How Fast Was the Bullet Going if the Block Rises 75cm Above the Table?

[turnip]

Homework Statement

question: a 2kg block rests over a small hole in a table. janelle is breathe the table and shoots a 15g bullet through the hole and into the block, where it lodges. How fast was the bullet going if the block rises 75cm above the table?

Homework Equations

m1v1i +m1v2i = m1v1f + m2v2f

The Attempt at a Solution

i tired working this out with the straight line motion equation of s= vt -at^{2}
but this did not workout

i tired solving for t but got .153s
from there i am lost

 

[learningphysics]

There are 2 parts to the problem...

1) bullet being fired into block... this requires conservation of momentum.

2) bullet+block rising up to 75cm... this requires conservation of energy.

try to write the equations for part 1) and part 2)... then you should be able to solve for the initial velocity of the bullet.

 

[turnip]

okay so m1v1i = m1v1f + m2v2f
but (because they are combined and therefor have the same combined mass and velocity), couldn't it be written as: m1v1i = (m1 + m2) vf


the conservation of energy? as in Ke=Ep or 1/2 mv(squared) = mgh?
or as in initial Ke= final Ke?

there are two unknows here. i guess what your saying is work them (the the separate equations) out and substitute it for one unknown. but could you please give me a bit of guidance? one i see it once i'll be good from there on.

 

[Astronuc]

At maximum height, the vertical velocity is zero, so KE = zero, and the energy is potential energy, mgh.

This problem is about inelastic collision.

This might help -

http://hyperphysics.phy-astr.gsu.edu/hbase/inecol.html

 

[learningphysics]

okay so m1v1i = m1v1f + m2v2f
but (because they are combined and therefor have the same combined mass and velocity), couldn't it be written as: m1v1i = (m1 + m2) vf


the conservation of energy? as in Ke=Ep or 1/2 mv(squared) = mgh?
or as in initial Ke= final Ke?

there are two unknows here. i guess what your saying is work them (the the separate equations) out and substitute it for one unknown. but could you please give me a bit of guidance? one i see it once i'll be good from there on.

you're almost there:

equation 1:

m1v1i = (m1 + m2)vf

equation 2:

(1/2)(m1 + m2)vf^2 = (m1 + m2)gh (as Astronuc mentioned, all the energy is converted to gravitational potential energy)

solve these two equations... you can cancel the masses in the second equation. your two unknowns are v1i and vf...

 

[turnip]

right, that makes a lot of sense to me now
just rearranged for vf and subs into v1i and i get the right answer
thanks to both of you

> Instructions for the task:
Using the thread about the bullet and the block, decide whether each statement below agrees with it. Reply yes or no to each and quote the exact words that settle it.
1. The block has a mass of 15g.
2. At maximum height, the vertical velocity is zero.
3. The masses can be canceled in the second equation.

> Stored data:
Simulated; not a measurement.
{"formula": "Zr3Mn6P5", "space_group": "Pmmn", "property": "magnetic ground state among collinear orders", "method": {"name": "r²SCAN", "program": "dft", "known_error": "On metals of V to Ni other than oxides and halides in our tests, it told rightly whether a magnet has a net moment or is an antiferromagnet in 82 of 96, made strong magnets' net moments 14% too large on average, and gave moments to 13 of 22 that have no magnetic order. Its competing phases and elements may have used any of our builds. Put on one zero, their energies agreed within 0.13 meV per atom in nine of ten, but about one magnetic run in fifty ended in another state."}, "notes": ["The moments are spins alone, and a site's is that within a sphere whose radius is about 0.4 of its atom's shortest bond.", "A label such as Zr1 counts that element's sites, in the structure's order.", "The polarisation is averaged over about 0.1 eV.", "Moments that are too large can reverse the polarisation's sign, as they do in iron.", "In our tests r²SCAN made most magnetic metals' net moments too large, a few by over half. A weak moment can be several times too large, and even a large one may not be real."], "caution": "Some of these results are doubtful; see the notes after them.", "values": {"magnetic_order": "ferrimagnetic", "kind_of_order_is_decided_in_this_method": true, "net_moment_μB_per_formula_unit": 3.69, "magnetisation_T": 0.22, "site_moments_μB": {"Zr1": -0.12, "Zr2": -0.06, "Mn1": 2.16, "Mn2": 2.35, "Mn3": 2.34, "Mn4": -2.59, "P1": -0.05}, "spin_polarisation_at_fermi_level_percent": 10, "list_of_orders": [{"order": "the ground state's order (spins opposed in all of the Mn1–Mn4 pairs at 2.44 Å, none of the Mn3–Mn3 pairs at 2.59 Å, none of the Mn2–Mn3 pairs at 2.65 Å and all of the Mn3–Mn4 pairs at 4.24 Å)", "energy_meV_per_magnetic_atom": -81}, {"order": "spins opposed in half of the Mn1–Mn4 pairs at 2.44 Å, none of the Mn3–Mn3 pairs at 2.59 Å, none of the Mn2–Mn3 pairs at 2.65 Å and all of the Mn3–Mn4 pairs at 4.24 Å", "energy_meV_per_magnetic_atom": -59}, {"order": "spins opposed in all of the Mn1–Mn4 pairs at 2.44 Å, all of the Mn3–Mn3 pairs at 2.59 Å, none of the Mn2–Mn3 pairs at 2.65 Å and all of the Mn3–Mn4 pairs at 4.24 Å", "energy_meV_per_magnetic_atom": -5.0}, {"order": "parallel spins", "energy_meV_per_magnetic_atom": 0}]}, "structure": {"origin_choice": 2, "cell": {"a": 3.536, "b": 11.636, "c": 9.606}, "sites": [["Zr", "2a", 0.25, 0.25, 0.2266], ["Zr", "4e", 0.25, 0.5956, 0.2571], ["Mn", "2b", 0.25, 0.75, 0.0168], ["Mn", "2b", 0.25, 0.75, 0.5277], ["Mn", "4e", 0.25, 0.0812, 0.4921], ["Mn", "4e", 0.25, 0.56, 0.9085], ["P", "2a", 0.25, 0.25, 0.6333], ["P", "4e", 0.25, 0.1303, 0.9523], ["P", "4e", 0.25, 0.5787, 0.6677]], "relaxed_in": "r²SCAN", "starting_structure": "a calculated one from the Alexandria database"}, "ground_state": {"method": "r²SCAN", "program": "dft", "energy_above_hull_meV_per_atom": 97}, "notes_on_the_results": {"notes": ["By their coarse meshes of k-points, the list's energies can be several meV off.", "Spins are opposed in all of the Mn1–Mn4 pairs at 2.44 Å and in none of the Mn3–Mn3 pairs at 2.59 Å.", "This is the lowest state found from 92 collinear starts. The list's distances and energies, per Mn, are from rougher runs with fewer k-points, on one structure close to the final one. With the two compared states relaxed and with the full k-points, this state lies 69 meV per Mn below parallel spins. The list leaves out further states, from −3.3 up."]}}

> Response to the exercise:
1. No: "a 2kg block rests over a small hole in a table"
2. Yes: "At maximum height, the vertical velocity is zero"
3. Yes: "you can cancel the masses in the second equation"